WHAT YOU WILL DO: Copy, from the entries below, each line where the word "site" can be found.

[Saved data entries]
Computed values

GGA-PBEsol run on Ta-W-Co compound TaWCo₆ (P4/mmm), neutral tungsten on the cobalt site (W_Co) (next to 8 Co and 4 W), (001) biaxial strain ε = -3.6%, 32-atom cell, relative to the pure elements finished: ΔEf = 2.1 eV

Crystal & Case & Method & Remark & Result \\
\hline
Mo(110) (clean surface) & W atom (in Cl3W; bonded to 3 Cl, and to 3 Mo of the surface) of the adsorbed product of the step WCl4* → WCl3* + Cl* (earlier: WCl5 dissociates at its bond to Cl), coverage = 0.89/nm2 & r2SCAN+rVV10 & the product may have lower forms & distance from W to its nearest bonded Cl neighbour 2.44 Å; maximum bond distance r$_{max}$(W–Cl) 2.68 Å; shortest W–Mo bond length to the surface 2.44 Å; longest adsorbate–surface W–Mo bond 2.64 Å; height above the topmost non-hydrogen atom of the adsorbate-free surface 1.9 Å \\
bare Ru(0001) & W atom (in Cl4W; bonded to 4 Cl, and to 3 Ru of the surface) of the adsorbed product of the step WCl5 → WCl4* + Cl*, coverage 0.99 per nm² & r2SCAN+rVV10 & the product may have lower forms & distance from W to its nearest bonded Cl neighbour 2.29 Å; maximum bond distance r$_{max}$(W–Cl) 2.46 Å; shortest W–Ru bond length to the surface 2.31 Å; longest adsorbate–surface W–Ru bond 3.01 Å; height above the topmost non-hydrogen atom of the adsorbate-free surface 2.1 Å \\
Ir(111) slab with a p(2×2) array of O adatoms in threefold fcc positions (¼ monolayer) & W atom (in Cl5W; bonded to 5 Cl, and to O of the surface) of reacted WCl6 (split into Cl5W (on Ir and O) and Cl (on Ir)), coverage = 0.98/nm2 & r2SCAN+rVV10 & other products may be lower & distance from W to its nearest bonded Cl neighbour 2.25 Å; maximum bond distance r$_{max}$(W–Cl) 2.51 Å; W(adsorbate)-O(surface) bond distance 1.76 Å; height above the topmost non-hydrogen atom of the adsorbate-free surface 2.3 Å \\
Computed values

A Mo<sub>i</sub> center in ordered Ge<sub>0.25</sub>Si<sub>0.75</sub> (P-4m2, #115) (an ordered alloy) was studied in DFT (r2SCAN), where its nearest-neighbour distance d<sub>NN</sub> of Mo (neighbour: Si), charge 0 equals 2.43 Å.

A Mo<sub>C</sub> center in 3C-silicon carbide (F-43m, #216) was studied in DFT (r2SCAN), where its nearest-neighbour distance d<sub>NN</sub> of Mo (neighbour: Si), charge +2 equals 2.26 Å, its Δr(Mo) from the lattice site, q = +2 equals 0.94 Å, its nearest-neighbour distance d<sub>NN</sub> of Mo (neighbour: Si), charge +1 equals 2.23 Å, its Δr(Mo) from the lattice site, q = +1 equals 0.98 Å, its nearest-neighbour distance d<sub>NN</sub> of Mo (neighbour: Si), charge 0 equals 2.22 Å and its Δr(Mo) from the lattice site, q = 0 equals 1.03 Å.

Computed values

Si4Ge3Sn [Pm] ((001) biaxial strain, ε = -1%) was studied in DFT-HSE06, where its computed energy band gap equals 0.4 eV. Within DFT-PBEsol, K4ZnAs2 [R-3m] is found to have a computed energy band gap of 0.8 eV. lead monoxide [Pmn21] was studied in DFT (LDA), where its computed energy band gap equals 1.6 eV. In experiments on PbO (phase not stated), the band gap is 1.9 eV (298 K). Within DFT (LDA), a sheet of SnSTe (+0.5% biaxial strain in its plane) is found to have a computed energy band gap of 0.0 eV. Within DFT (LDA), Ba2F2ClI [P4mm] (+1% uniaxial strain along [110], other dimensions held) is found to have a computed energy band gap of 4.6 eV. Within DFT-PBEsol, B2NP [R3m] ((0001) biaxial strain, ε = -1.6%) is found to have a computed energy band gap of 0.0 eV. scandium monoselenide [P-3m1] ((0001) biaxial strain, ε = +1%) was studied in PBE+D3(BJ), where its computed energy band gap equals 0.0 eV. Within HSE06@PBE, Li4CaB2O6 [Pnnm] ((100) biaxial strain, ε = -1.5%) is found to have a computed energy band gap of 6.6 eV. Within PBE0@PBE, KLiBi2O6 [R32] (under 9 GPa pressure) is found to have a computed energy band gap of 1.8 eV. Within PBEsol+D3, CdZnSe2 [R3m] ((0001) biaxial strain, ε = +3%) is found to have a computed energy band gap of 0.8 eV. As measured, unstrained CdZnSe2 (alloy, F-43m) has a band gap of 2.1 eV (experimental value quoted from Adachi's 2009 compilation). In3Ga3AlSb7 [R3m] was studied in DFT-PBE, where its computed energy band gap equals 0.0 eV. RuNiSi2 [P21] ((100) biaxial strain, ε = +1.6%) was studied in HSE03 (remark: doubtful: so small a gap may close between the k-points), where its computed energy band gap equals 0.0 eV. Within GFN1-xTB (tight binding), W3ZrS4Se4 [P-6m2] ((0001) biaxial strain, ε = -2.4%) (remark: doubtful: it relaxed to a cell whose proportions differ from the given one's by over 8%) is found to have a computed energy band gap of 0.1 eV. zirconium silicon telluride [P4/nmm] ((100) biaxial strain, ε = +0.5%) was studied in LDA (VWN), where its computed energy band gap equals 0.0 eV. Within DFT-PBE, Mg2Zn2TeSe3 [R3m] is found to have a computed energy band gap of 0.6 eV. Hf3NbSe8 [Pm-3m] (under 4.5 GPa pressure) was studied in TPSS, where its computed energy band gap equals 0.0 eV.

RESULT FOR THIS TASK:
GGA-PBEsol run on Ta-W-Co compound TaWCo₆ (P4/mmm), neutral tungsten on the cobalt site (W_Co) (next to 8 Co and 4 W), (001) biaxial strain ε = -3.6%, 32-atom cell, relative to the pure elements finished: ΔEf = 2.1 eV
A Mo<sub>C</sub> center in 3C-silicon carbide (F-43m, #216) was studied in DFT (r2SCAN), where its nearest-neighbour distance d<sub>NN</sub> of Mo (neighbour: Si), charge +2 equals 2.26 Å, its Δr(Mo) from the lattice site, q = +2 equals 0.94 Å, its nearest-neighbour distance d<sub>NN</sub> of Mo (neighbour: Si), charge +1 equals 2.23 Å, its Δr(Mo) from the lattice site, q = +1 equals 0.98 Å, its nearest-neighbour distance d<sub>NN</sub> of Mo (neighbour: Si), charge 0 equals 2.22 Å and its Δr(Mo) from the lattice site, q = 0 equals 1.03 Å.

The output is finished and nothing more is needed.